However, it is not just the device manufacturers. It is Google killing the brand. They moved away from it when Android Market became Google Play, and they are distancing themselves even more now.
— F. Capobianco (2013) Google has killed Android (the brand)
Fabrizio’s perspective is very interesting and I think he is right. I suppose however that it wasn’t deliberate from the beginning: they started to “hide” it once the fragmentation became too rampant and they understoond there was no trying in creating a brand for something that wasn’t under a clear design vision for the final user (although, it still is for developers).
Also, I think it was an imprinting from the authors: it was a brand before, and I suppose the team felt attached to it as a consumer brand. Human dynamics must always be counted in, it’s never purely a strategic choice.
So I guess that at some point in the last 2 years they took that decision. In this way they should be free, as you’re saying as well, to create a -finally- vertically integrated offering.
However, regarding the brand strategy, in my opinion would be an error for Google to use the Google brand. Google in the mind of users DOES NOT translate to hardware, and that kind of mental image is one of the critical points of a proper brand strategy. Doing that move will diluite the Google brand for a boost in publicity in the short term that will harm the company in the long term.
To give a positive example, Chrome’s brand is quite good, even if Chromebook in that regard isn’t that fitting (another example of diluition).
My advice there would be to go for the Nexus brand, right now, empowering it and pushing it as “the hardware” thing. They still require a niche – a differentiating value proposition – to position the Nexus brand on the market.

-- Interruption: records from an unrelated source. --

Formula, Symmetry, Case, Theory, Remark, Result
Ca4N2BrF, Pm, -, ML-HSE06, -, estimated band-gap energy 3.01 eV
In6CoB3Rh, Amm2, (111) surface, ML-r²SCAN, -, DFT-r2SCAN adsorption energy of atomic fluorine -1.22 eV
melt-quenched amorphous Zn0.63Sr0.18Zr0.14Ta0.05O0.486N0.486, -, -, ML-r²SCAN+rVV10, a learned potential made the glass, modulus of elasticity in tension 89 GPa
Ni5SnAs2, Immm, -, ML-r²SCAN+rVV10, -, formation enthalpy -0.20 eV atom⁻¹
melt-quenched amorphous Si5As28Sb49Se18, -, -, ML-r²SCAN+D3, a learned potential made the glass, energy of formation (E_form) 0.00 eV atom⁻¹
Ir3Lu on amorphous ZrO2, -, -, ML-r²SCAN, a learned potential made the glass, W_sep (unrelaxed) 3.36 J m⁻²
orthorhombic Y4O4Se3, Amm2, -, ML-HSE06, -, estimated band-gap energy 1.92 eV
hexagonal TaTiSi (10-11), P-62m, -, ML-RPBE, -, DFT-RPBE OH adsorption energy -2.00 eV
cubic SnMg6S8, Fm-3m, 300 K, ML-r²SCAN, -, isotopically pure lattice thermal conductivity 4.1 W/(m·K)
film of t-ZrO2(001) on ZrN(100), -, -, ML-r²SCAN+rVV10, this method failed a lab check, W_sep 1.95 J m⁻²
monoclinic trizinc diarsenate, C2/c, Li_Zn center, ML-r²SCAN with HSE06 band edges, further charges may be stable, transition level ε(0/1-) measured from the VBM 1.48 eV
film of Pd(100) on Nb2B3(010), -, -, ML-r²SCAN+rVV10, this method failed a lab check, W_sep 4.92 J m⁻²
tetragonal Bi2ZnRa, I4/mmm, -, ML-r²SCAN+rVV10, -, intraband plasma frequency 3.67 eV
Pb(110)/PtTe2 monolayer junction, -, -, ML-r²SCAN+rVV10 with HSE06 band edges, this method failed a lab check, electron barrier height 0.63 eV
monoclinic Al8CuBi22YO48 (10-2), Pm, -, ML-PBEsol, -, ionization potential (IP) 5.40 eV
W2B on Si(111), -, -, ML-r²SCAN with HSE06 band edges, this method failed a lab check, electron barrier height 0.52 eV
tetragonal Pd3MnTi8, P42/mmc, -, ML-r²SCAN, -, bulk modulus B_0 140 GPa
W(110)/CaTiO3(100) (orthorhombic perovskite type) stack, -, -, ML-r²SCAN+rVV10, this method failed a lab check, W_sep 1.98 J m⁻²
BP(001)–PtGa2 interface, -, -, ML-r²SCAN, -, energy per unit interface area 1.10 J m⁻²
trigonal Pt6Ni4Fe9, P-3m1, -, ML-PBEsol, -, resistivity ρ at 300 K 7.4 micro-ohm cm
SnS2(0001)/Ta2O5(100) interface, -, -, ML-r²SCAN+rVV10 with HSE06 band edges, -, VBO (film relative to the substrate) 1.40 eV
Re(10-10)/BiOI monolayer junction, -, -, ML-r²SCAN+rVV10, -, W_ad (unrelaxed) 0.81 J m⁻²
rhombohedral Ru2Ca7O12 (12-32), R32, -, ML-r²SCAN, -, ionization potential (IP) 3.76 eV
WSi2(110)/WSe2 monolayer junction, -, -, ML-r²SCAN+rVV10 with HSE06 band edges, this method failed a lab check, electron barrier height 0.63 eV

It might also be possible for them to entirely throw the towel and keep just a behind-the-scenes control over Android (as they already do) while having other distributors to take the load of creating brands and devices (the Galaxy is growing well in this regard, for example). It wouldn’t be an overall stupid idea, because it will increase focus, even if of course there’s the fear of leaving too much control over a market that’s booming. But… revenue is what counts there, and while Apple and Samsung got it, none of the others is there and even Google’s hardware efforts as far as I know are operating with thin margin (7.5%) to push the user base.